Topic: #6 of 397 for Sermons on Faith: vs. Works
Scripture: James 2:14-2:26
Sermon Series: Get Real About Life
Date Added: May 2005
Audience: General Adults (31 - 49)
Keywords: none (Suggest a Keyword)
Introduction: Alexander Graham Bell was an amazingly talented person. He invented the multiple telegraph, the audiometer - which is used to test your hearing, the tricycle landing gear you find on planes, and a host of other less well-known machines. In addition to this he was cofounder of the prestigious magazine Science, served as President of the National Geographic Society, and spent his life working with deaf people. But most famous of all his creations was the telephone. It also made his family and his descendents enormously wealthy. But he almost lost it all. You see Bell never seemed to get around to submitting a patent application. Finally, his father-in-law, who had financed a lot of the research, got so impatient that he filed the patent on Bell’s behalf on the 14th of February 1876, Bell’s 29th birthday. And it was a good thing he did, because just a few hours later, another scientist by the name of Elisha Gray went to the patent office to get a patent on a machine he’d been working on for many years – you guessed it, the telephone. This story reminds us that sometimes its not enough simply to have great ideas. We need to act on them. Bell and his father-in-law are a good example of the relationship between faith and works. Bell had faith in his telephone but did nothing about it. His father-in-law had faith and works to go with it.

Background: James here in this passage expands on what it truly means to be hearers and doers of the word, what it means for us to “be real” about our lives. James now switches his focus from playing favorites and reiterating the law of neighbor love to how “faith” and “works” relate to all he has said up to this point. James shows us that faith and works are ultimately two sides of the same coin. Three times in this passage (17, 20, 26) he repeats his thesis “faith without works is dead” In this James is stating clearly that “empty faith” is not true faith, not saving faith, it is nothing more that mouthing words. James sets out to convey to us that our faith in God and trust in Jesus must work in tandem with our actions, or our faith isn’t really faith at all.
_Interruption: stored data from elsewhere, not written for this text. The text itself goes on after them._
Simulation summary

Calculations on Y6PdAg5 (Cmmm) with DFT (r2SCAN) yield a wavelength of the dip in reflectivity of 390 nm and a R$_{min}$ at the reflectivity dip of 26 %.

With r2SCAN+rVV10, we obtain for C$_{14}$H$_{20}$FNOS (P2$_1$) a shear modulus of 5.0 GPa, an elastic modulus of 13.1 GPa, a Poisson's coefficient ν of 0.30, a mass density of 1.35 g/cm3, a bulk modulus of 11.0 GPa and an A$_U$ of 0.44.

With DFT (r2SCAN), we obtain for Ba2Pd5Ga3 (Ibam) an average volume per atom of 21.2 Å³ per atom.

Calculations on Al$_4$Pt$_2$LaSi (P4/nmm) with DFT (r2SCAN) yield a color coordinate L* of 73, a color coordinate a* of -2, a CIE b* of 1 and a CIELAB chroma C* of 2.

Calculations on Ba3As2 (P-3m1) with r2SCAN+rVV10 shifted to the HSE06 gap yield an index of refraction at 589 nm for light polarized perpendicular to the c-axis of 3.28 and a n$_c$(589 nm) of 2.98.

With DFT (r2SCAN), we obtain for GaAu$_6$Ag (P4/mmm) an interband ε$_2$ averaged over 800–2500 nm of 26.

With hybrid DFT (HSE06), we obtain for thomsenolite (NaCaAlF$_6$·H$_2$O) a theoretical energy gap of 9.09 eV.

Calculations on ZnPt$_2$Sr$_2$ (C2/c) with DFT (r2SCAN) yield a ρλ along the worst axis of 40.7 ×10⁻¹⁶ Ω m².

With r2SCAN+rVV10, we obtain for MgK$_3$Rb$_3$I$_8$ (R-3m) a main component V$_{zz}$ of the EFG tensor at Rb of 2.25 ×10²¹ V/m², an EFG asymmetry parameter η at the Rb site of 0.66, an abs(C$_Q$) for Rb of 7.25 MHz, a highest-frequency Rb NQR line of 3.88 MHz, a main component V$_{zz}$ of the EFG tensor at K of 0.86 ×10²¹ V/m² and an EFG asymmetry parameter η at the K site of 0.82.

Calculations on Na2Yb2B2TeO10 (P21/c) with DFT (r2SCAN) yield an average QTAIM charge of Na of 0.89 e, an average QTAIM charge of Yb of 2.23 e, an average QTAIM charge of B of 2.41 e, an average QTAIM charge of Te of 3.43 e and an average QTAIM charge of O of -1.45 e.

With r2SCAN+rVV10, we obtain for AlK$_3$Te$_3$ (P2$_1$/c) an elastic stiffness C11 of 28.5 GPa, an elastic stiffness C12 of 6.9 GPa, an elastic stiffness C13 of 15.8 GPa, an elastic stiffness C22 of 20.1 GPa, an elastic stiffness C23 of 10.6 GPa and an elastic stiffness C33 of 31.5 GPa.

Calculations on CuRb$_4$Sb$_2$Cl$_{12}$ (C2/m) with r2SCAN+U+rVV10 yield a magnetic moment of 0.00 Bohr magnetons per atom.

With DFT (r2SCAN), we obtain for AlGa$_2$La$_8$ (Immm) a mass density of 6.28 g/cm3.

With DFT (r2SCAN), we obtain for Sr3Pt2Si4 (C2/m) an elastic stiffness C46 of -5.7 GPa.

With DFT (r2SCAN), we obtain for Ga$_4$Ni$_4$Y$_3$ (Immm) a net magnetization of 0.026 T and a DOS spin polarization at E$_F$ of 5 %.

With DFT (r2SCAN), we obtain for Sr2IrZn3 (Fmmm) a wavelength of the dip in reflectivity of 580 nm and a R$_{min}$ at the reflectivity dip of 44 %.

With DFT (r2SCAN), we obtain for LaMgZn10 (Pmmm) a number of electrons in occupied 5d states per La atom of 3.3, a band center ε_5d − E$_F$ of occupied La states of -2.04 eV, a number of electrons in occupied 4f states per La atom of 0.2, a band center ε_4f − E$_F$ of occupied La states of -1.80 eV, a number of electrons in occupied 3d states per Zn atom of 10 and a band center ε_3d − E$_F$ of occupied Zn states of -7.77 eV.

Calculations on InSbTe$_2$ (P2$_1$/m) with r2SCAN+rVV10 yield a reflectivity for light of wavelength 450 nm of 65 %, a reflectivity for light of wavelength 550 nm of 65 %, a reflectivity for light of wavelength 633 nm of 69 % and a reflectivity for light of wavelength 650 nm of 70 %.

With r2SCAN+rVV10, we obtain for C28H28Cu2I2N6S2 (P-1) a number of electrons in occupied 2p states per N atom of 3.5, a N 2p-band center vs. VBM (occupied states) of -5.35 eV, a number of electrons in occupied 1s states per H atom of 0.7, a H 1s-band center vs. VBM (occupied states) of -6.82 eV, a number of electrons in occupied 3d states per Cu atom of 9.7 and a Cu 3d-band center vs. VBM (occupied states) of -0.98 eV.

Calculations on Zn$_5$AuPt$_4$ (P4/mmm) with DFT (r2SCAN) yield a ρλ along the worst axis of 12.9 ×10⁻¹⁶ Ω m².

Calculations on arsenic dioxide (AsO$_2$) (C2/c) with DFT (r2SCAN) yield a formation energy from the elements of -1.14 eV/atom. As measured, As2O4 (phase not stated) has a formation enthalpy of -734.8 kJ/mol, or -1.269 eV/atom (298 K).

Calculations on PaCoRbS$_3$ (Cmcm) with hybrid DFT (HSE06) yield a theoretical energy gap of 1.11 eV.

Calculations on Bi$_3$TlF$_{10}$ (Fm-3m) with hybrid DFT (HSE06) yield a theoretical minimum direct band gap of 5.83 eV, a theoretical fundamental gap including spin–orbit effects of 4.88 eV and a theoretical spin-orbit-corrected direct band-gap energy of 4.90 eV.

Calculations on Sc2PdPt (Fm-3m) with DFT (r2SCAN) yield a reflectivity for light of wavelength 450 nm of 19 %, a reflectivity for light of wavelength 550 nm of 45 %, a reflectivity for light of wavelength 633 nm of 60 % and a reflectivity for light of wavelength 650 nm of 63 %.

With DFT (r2SCAN), we obtain for YNaP₂S₆ (P1̄) a bulk modulus B$_0$ of 29 GPa.

With r2SCAN+rVV10, we obtain for Rb$_2$CaSe$_2$O$_6$ (R-3m) an average electron effective mass of 1.50 m_e.

With hybrid DFT (HSE06), we obtain for Mg2OS (Pmmn) a theoretical energy gap of 4.36 eV.

With r2SCAN+rVV10, we obtain for GeTa$_2$Te$_4$ (P2$_1$/c) a number of electrons in occupied 4s states per Ge atom of 1.5, a band center ε_4s − E$_F$ of occupied Ge states of -9.34 eV, a number of electrons in occupied 4p states per Ge atom of 2.7, a number of electrons in occupied 5d states per Ta atom of 4.1, a band center ε_5d − E$_F$ of occupied Ta states of -2.95 eV and a number of electrons in occupied 5s states per Te atom of 1.8.

With r2SCAN+U shifted to the HSE06 gap, we obtain for UPbLi$_2$Br$_8$ (P-1) a static refractive index n(0) of 1.87, an electronic dielectric constant of 3.50, an index of refraction n for 589 nm light of 1.92, a double refraction at long wavelengths of 0.086, a birefringence at 589 nm of 0.103 and an Abbe number (ν$_d$) of 21.

Calculations on C$_8$H$_3$NOS$_2$ (P2$_1$/c) with r2SCAN+SOC yield a spin splitting ΔE$_{VB}$ of 0.00 meV, a spin-splitting coefficient α$_{VB}$ of 0.00 eV Å, a spin-orbit-induced spin splitting in the conduction band of 0.00 meV and a k-linear conduction-band spin-splitting coefficient of 0.00 eV Å.

With DFT (r2SCAN), we obtain for AuIrLa$_3$ (Pnma) a N(E$_F$) of 0.97 per eV per atom.

Calculations on CoPO$_5$H (P-1) with hybrid DFT (HSE06) yield a theoretical minimum direct band gap of 2.10 eV.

Proposition: James sets out to covey to us that our faith in God and our trust in Jesus must work in tandem with our actions, or our faith isn’t really faith at all.

Transition: Here again we see James not beating around the bush but getting straight to the issue at hand, the first thing we see him telling us is that workless faith…
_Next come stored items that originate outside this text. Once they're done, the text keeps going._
## CdZnPbGeO6 (space group R3, No. 146)
HSE06@PBE results
calculated Eg (direct): 2.154 eV

## wurtzite gallium arsenide
DFT (PBE) results
remark: doubtful: the gap is so narrow that the bands may be crossed or inverted
calculated Eg (direct): 0.090 eV
lab value: GaAs (F-43m): band gap = 1.43 eV (bulk)

## baddeleyite-type titanium dioxide, +1.5% shear strain between [001] and [010]
DFT (PBE) results
calculated Eg (direct): 2.398 eV
lab value: unstrained TiO2 (anatase, I41/amd): smallest direct gap = 3.98 eV (experiment quoted from earlier work)

## SnGe2Si3N8 (space group C2/m, No. 12), +2.4% uniaxial strain along [100]
HSE06@PBE results
calculated Eg (direct): 2.260 eV

## Lu2ScInN4 (space group I-4m2), -2.25% biaxial strain in the (110) plane, other dimensions held
DFT-LDA results
calculated Eg (direct): 0.336 eV

## zinc-blende SiGe (space group F-43m), +1.2% biaxial strain in the (110) plane
GW (G₀W₀@PBEsol) results
calculated Eg (direct): 2.212 eV

## MgCdZn4O6 (space group P3m1, No. 156), +1.5% uniaxial strain along [1-100], other dimensions held
DFT (PBEsol) results
calculated Eg (direct): 0.292 eV

## Ge2SbInSe5 (space group P3m1, No. 156)
hybrid DFT (HSE06) results
calculated Eg (direct): 0.171 eV

## CsO3Cl (space group R3m, No. 160), -0.75% biaxial strain in the (11-20) plane
PBE0@PBE results
calculated Eg (direct): 7.835 eV

## monoclinic HfO2 (space group P21/c), at 7.5 GPa
HSE06@PBE results
calculated Eg (direct): 6.285 eV
lab value: HfO2 (monoclinic, P21/c) at ambient pressure: smallest direct gap = 5.61 eV (powder, 300 K, diffuse reflectance)

## cubic lead titanate (space group Pm-3m, No. 221)
optB88-vdW results
calculated Eg (direct): 1.705 eV

## Cd2SeTe (space group Pmn21, No. 31)
DFT-LDA results
remark: doubtful: the gap is so narrow that the bands may be crossed or inverted
calculated Eg (direct): 0.110 eV

## CsP4F13 (space group I-4), -2.25% uniaxial strain along [001], other dimensions held
DFT (PBE) results
calculated Eg (direct): 4.798 eV

## gallium nitride (space group P63/mmc, No. 194)
HSE06@PBE results
calculated Eg (direct): 2.833 eV
lab value: GaN (wurtzite, P63mc): band gap = 3.4 eV (optical)

## Ce3ZrO8 (space group P4/mmm, No. 123), started as P4/mmm
hybrid DFT (HSE06) results
calculated Eg (direct): 3.670 eV

## γ-Zn3P2O8 (space group P21/c), +2% uniaxial strain along [010], other dimensions held
DFT (PBEsol) results
calculated Eg (direct): 3.655 eV

## Cs2PbSnBr6 (space group P4/mmm), +1.2% biaxial strain in the (110) plane
PBE0 results
calculated Eg (direct): 2.498 eV

## BiAl3O6 (space group Cm, No. 8)
DFT (PBE) results
calculated Eg (direct): 1.672 eV

## β-lithium phosphate (space group Pmn21, No. 31)
TPSS results
calculated Eg (direct): 6.228 eV
lab value: Li3PO4 (γ, Pnma): band gap = 8.0 eV (single crystal)

## Mg3CdN2I2 (space group Cmm2), +1.6% uniaxial strain along [010]
DFT (PBEsol) results
calculated Eg (direct): 0.983 eV

## Ga2SeS, sheet
DFT (r2SCAN) results
calculated Eg (direct): 2.648 eV

## SnSi5Ge6 (space group C2, No. 5)
DFT (PBEsol) results
calculated Eg (direct): 0.479 eV

## InGaN2 (space group P-4m2, No. 115), -3% biaxial strain in the (001) plane
GW (G₀W₀@PBE) results
calculated Eg (direct): 0.713 eV
lab value: In0.5Ga0.5N (alloy, wurtzite, P63mc): band gap = 1.75 eV (film, 295 K, optical absorption)

## Sb3GaSe4Te2, nanosheet
PBE0@PBE results
calculated Eg (direct): 1.545 eV

## TiSi2C3 (space group P3m1, No. 156)
DFT-LDA results
calculated Eg (direct): 1.126 eV

## In6TeSe2S3 (space group Cm), -3.6% uniaxial strain along [100]
DFT-LDA results
calculated Eg (direct): 0.388 eV

## WMoSTe3 (space group P3m1)
DFT (r2SCAN) results
calculated Eg (direct): 0.445 eV

## HfPt2SSe5, nanosheet, -1% uniaxial strain along a shortest lattice vector
HSE06@PBE results
calculated Eg (direct): 1.716 eV

## Al4Te2SeS (space group P3m1, No. 156)
HSE06@PBE results
calculated Eg (direct): 1.915 eV

## CdZn4Te5 (space group I-4m2, No. 119)
B3LYP results
calculated Eg (direct): 1.923 eV

## SnGeO3 (space group C2/m, No. 12), +0.75% biaxial strain in the (001) plane
r²SCAN+rVV10 results
calculated Eg (direct): 1.196 eV

## Pb2ZrSnO6 (space group Pmm2, No. 25), -1% biaxial strain in the (001) plane
DFT (PBE) results
calculated Eg (direct): 2.263 eV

I. FAITH WITHOUT WORKS IS NO FAITH AT ALL (14-17)

a. James opens this passage with two rhetorical questions followed by a third

- First “What use is it brethren if a man has faith but has no works”?

- Second “can that faith save him”

- Third “what use is that type of faith”?
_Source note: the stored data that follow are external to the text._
Simulation summary

| Compound | Space group | Theory | Result |
|---|---|---|---|
| Ca₂Pd₃Au₉ | C222 | r²SCAN | mean Bader charge on calcium atoms 1.49 e; mean Bader charge on palladium atoms -0.01 e; mean Bader charge on gold atoms -0.33 e |
| KLa₄Te₅ | Immm | r2SCAN+rVV10 | mean Bader charge on potassium atoms 0.75 e; mean Bader charge on lanthanum atoms 1.57 e; mean Bader charge on tellurium atoms -1.41 e |
| ordered Rb₀.₅K₀.₅MgH₃ | P4/mmm | r²SCAN | mean Bader charge on rubidium atoms 0.75 e; mean Bader charge on potassium atoms 0.79 e; mean Bader charge on magnesium atoms 1.65 e; mean Bader charge on hydrogen atoms -0.81 e |
| Y₅IrCu₄ | P4/mmm | r²SCAN | mean Bader charge on yttrium atoms 1.55 e; mean Bader charge on iridium atoms -1.99 e; mean Bader charge on copper atoms -1.45 e |
| C₂H₆N₄S | C2/c | r2SCAN+rVV10 | mean Bader charge on carbon atoms 1.40 e; mean Bader charge on hydrogen atoms 0.47 e; mean Bader charge on nitrogen atoms -1.32 e; mean Bader charge on sulfur atoms -0.35 e |
| Sc₄Cu₂AgAl | R3̄m | r²SCAN | mean Bader charge on scandium atoms 1.47 e; mean Bader charge on copper atoms -1.43 e; mean Bader charge on silver atoms -1.73 e; mean Bader charge on aluminum atoms -1.29 e |
| Rh2MnGe | P4/mmm | r²SCAN | mean Bader charge on rhodium atoms -0.60 e; mean Bader charge on manganese atoms 0.90 e; mean Bader charge on germanium atoms 0.30 e |
| Cs2Pd(N3)4 | P21/c | r²SCAN | mean Bader charge on cesium atoms 0.91 e; mean Bader charge on palladium atoms 0.79 e; mean Bader charge on nitrogen atoms -0.22 e |
| ordered SrNi₂Ge₀.₅Si₀.₅ | P3̄m1 | r²SCAN | mean Bader charge on strontium atoms 1.35 e; mean Bader charge on nickel atoms -0.51 e; mean Bader charge on germanium atoms -0.42 e; mean Bader charge on silicon atoms -0.25 e |
| Tl₂TeCl₆ | Fm3̄m | r2SCAN+rVV10 | mean Bader charge on thallium atoms 0.81 e; mean Bader charge on tellurium atoms 1.83 e; mean Bader charge on chlorine atoms -0.57 e |
| MgRh2Zn2 | P4/mbm | r²SCAN | mean Bader charge on magnesium atoms 1.60 e; mean Bader charge on rhodium atoms -0.91 e; mean Bader charge on zinc atoms 0.11 e |
| NiNb₂O₆ | Pbcn | r2SCAN+U | mean Bader charge on nickel atoms 1.42 e; mean Bader charge on niobium atoms 2.85 e; mean Bader charge on oxygen atoms -1.19 e |
| Ag₂CuGeS₄ | Pmn2₁ | r²SCAN | mean Bader charge on silver atoms 0.47 e; mean Bader charge on copper atoms 0.63 e; mean Bader charge on germanium atoms 1.38 e; mean Bader charge on sulfur atoms -0.74 e |
| K2AuTlO | P21/m | r2SCAN+rVV10 | mean Bader charge on potassium atoms 0.79 e; mean Bader charge on gold atoms -0.75 e; mean Bader charge on thallium atoms 0.46 e; mean Bader charge on oxygen atoms -1.30 e |
| AlZr₄S₈ | F4̄3m | r²SCAN | mean Bader charge on aluminum atoms 2.32 e; mean Bader charge on zirconium atoms 2.00 e; mean Bader charge on sulfur atoms -1.29 e |
| KLu(SO₄)₂ | R3̄ | r²SCAN | mean Bader charge on potassium atoms 0.91 e; mean Bader charge on lutetium atoms 2.35 e; mean Bader charge on sulfur atoms 4.10 e; mean Bader charge on oxygen atoms -1.43 e |
| La2MoC2 | Pnma | r²SCAN | mean Bader charge on lanthanum atoms 1.45 e; mean Bader charge on molybdenum atoms 0.54 e; mean Bader charge on carbon atoms -1.72 e |
| Yb7Au3 | P63mc | r²SCAN | mean Bader charge on ytterbium atoms 0.94 e; mean Bader charge on gold atoms -2.19 e |
| Mn₂VS₆ | C2/m | r2SCAN+rVV10 | mean Bader charge on manganese atoms 1.30 e; mean Bader charge on vanadium atoms 1.59 e; mean Bader charge on sulfur atoms -0.70 e |
| Hf₂PdPt₃ | Pmc2₁ | r²SCAN | mean Bader charge on hafnium atoms 1.90 e; mean Bader charge on palladium atoms -0.60 e; mean Bader charge on platinum atoms -1.07 e |
| Ca₆Ag₂In | Immm | r²SCAN | mean Bader charge on calcium atoms 1.18 e; mean Bader charge on silver atoms -2.21 e; mean Bader charge on indium atoms -2.64 e |
| Zr(Se₂O₅)(SeO₄) | Cc | r²SCAN | mean Bader charge on zirconium atoms 2.78 e; mean Bader charge on selenium atoms 2.46 e; mean Bader charge on oxygen atoms -1.13 e |
| Hf₆PdIn₂ | P6̄2m | r²SCAN | mean Bader charge on hafnium atoms 0.88 e; mean Bader charge on palladium atoms -2.27 e; mean Bader charge on indium atoms -1.49 e |
| Cu₂AsSe₂S | Cmc2₁ | r²SCAN | mean Bader charge on copper atoms 0.50 e; mean Bader charge on arsenic atoms 0.65 e; mean Bader charge on selenium atoms -0.49 e; mean Bader charge on sulfur atoms -0.69 e |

- All three of these project a negative response

- The answer to all three is “NO”

- It’s no good if a person merely mouths the words but has no actions to back them up

- It amounts to nothing more than meaningless jabber

- Simply saying that you are a great racecar driver, basketball player, Christian, what ever it is you may be doesn’t mean anything unless you can demonstrate your skills in a way that would convince any who saw them

Illustration: In the Christian life faith and works go together like inhaling and exhaling. Faith is taking the Gospel in; works is taking the Gospel out.”